The government of Ireland has a message for the United Nations Human Rights Council: We’re not interested in legalizing abortion. Today, the council published its draft report on Ireland’s human rights record as part of the UN’s Universal Periodic Review.
The report included recommendations from six countries for Ireland to bring in abortion and, while the Irish government accepted many of the recommendations in the report, it rejected all the calls relating to abortion. The countries that pressured Ireland to introduce abortion were Holland, Germany, Denmark, Slovenia, Norway and Spain.
Minister for Justice, Alan Shatter, representing the Irish Government at last week’s UPR public session in Geneva, was questioned on a wide range of human rights related issues. Some 60 stakeholders and NGOs made submissions to the Universal Periodic Review involving Ireland.
The Pro Life Campaign, as an accredited NGO of the United Nations, was represented in Geneva by Caroline Simons, legal consultant to the campaign. Responding to the decision to reject abortion, Dr Ruth Cullen of the Pro Life Campaign told LifeNews that her group “welcomes the decision of the Government not to support recommendations from a number of countries for Ireland to introduce abortion.”
“These calls for abortion legislation fly in the face of the UN’s own recent research showing that Ireland, without abortion, is a world leader in terms of safety for women in pregnancy,” she said.
Cullen added: “Maternal safety in Ireland, it should be noted, is better than in the six countries pressurising Ireland to introduce abortion. The legal reality is that the recent European Court of Human Rights decision in A, B and C v. Ireland does not oblige Ireland to introduce abortion.”
While Ireland rejected the calls from other nations to introduce legislation implementing last year’s ruling of the European Court of Human Rights in the case of A, B and C versus Ireland, it committed to “expeditious implementation” of the European Court of Human Rights ruling and said it would appoint an expert group “with a view to making recommendations to government on how this matter should be best addressed.”
Ireland also turned back a request from Slovenia to okay abortion in cases “when pregnancy poses a risk to the health of the pregnant woman,” according to the Journal newspaper.
Article 40.3.3 of Ireland’s constitution reads, “The State acknowledges the right to life of the unborn and, with due regard to the equal right to life of the mother, guarantees in its laws to respect, and, as far as practicable, by its laws to defend and vindicate that right.”
Before the decision, Marie Smith, Director of the Parliamentary Network for Critical Issues (PNCI), encouraged Ireland to reject pressure form the UN and other nations to legalize abortion.

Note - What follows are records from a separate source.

Calculated properties

crystal	symmetry	functional	remark	ΔE$_f$ [eV per atom]
MnCs$_4$As$_2$Cl$_{12}$	R$\bar{3}$m, no. 166	SevenNet-0 (machine-learned potential)	-	-1.46
Al$_2$CoRu	I4/mmm, no. 139	revPBE	doubtful: it includes the strain energy of another functional's geometry	-0.59
Sn$_2$HfO$_6$	P$\bar{3}$m1, no. 164	r²SCAN	doubtful: it includes the strain energy of another functional's geometry	-2.39
GeSi2N4	R3m	SevenNet-0 (machine-learned potential)	-	-0.63
GaAlNSb	Pmm2	PET-OMAD-S (machine-learned potential)	-	-0.18
CuNi	Cmmm, no. 65	GGA-PBEsol	-	0.06
W$_2$SnO$_8$	Cmmm, no. 65	GGA-PBE	-	-1.84
YAg2P2	I4/mmm	PET-OMat-S (machine-learned potential)	-	-0.43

First-principles data

TM run on Sn2Si5 [P1], point defect B(Si) (site 10 of 10), 1 in 20 (remark: doubtful: it includes the strain energy of another functional's geometry) finished: ΔE_sub = 0.44 eV
DFT-HSE06 run on MgHgZnSe3 [P3m1], point defect In(Hg), 1 in 4 (remark: doubtful: it includes the strain energy of another functional's geometry) finished: ΔE_sub = 0.25 eV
compound & space group & system & functional & remark & result \\
\hline
ZnPbS2 & #99 & - & rev-vdW-DF2 & - & average Fermi velocity 4.868 10⁵ m/s \\
Ag2CuSn & #156 & under 10 GPa pressure & vdW-DF-C09 & doubtful & average Fermi velocity 10.56 10⁵ m/s \\
PdSe & #194 & uniaxial strain ∥ [0001]: +2%, transverse dimensions constant & DFT-PBE & - & average Fermi velocity 4.252 10⁵ m/s; E(ε) − E(0) 3.628 meV per atom; uniaxial normal stress (compression negative) 3.022 GPa \\
BaTiPCl & #160 & - & PW91 & - & average Fermi velocity 1.249 10⁵ m/s \\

“Hopefully the Irish government recognizes its sovereign right to determine its laws on abortion and maintains its constitutional protection for unborn children which results in Ireland-with the world’s lowest maternal mortality rate-being the safest place in the world for women to give birth,” she said.
A December 2010 judgment from the European Court of Human Rights does not require Ireland to introduce legislation authorizing abortion.
The Grand Chamber of the European Court of Human Rights unanimously reaffirmed that the European Convention on Human Rights contains no “right” to abortion. That’s the good news for the pro-life movement, but the court also unanimously ruled in favor of one of the three women who brought a lawsuit saying the Ireland abortion ban violates their rights.
The Irish Government robustly defended Ireland’s ban on abortion before the court and said Ireland’s abortion laws were based on “profound moral values deeply embedded in Irish society.”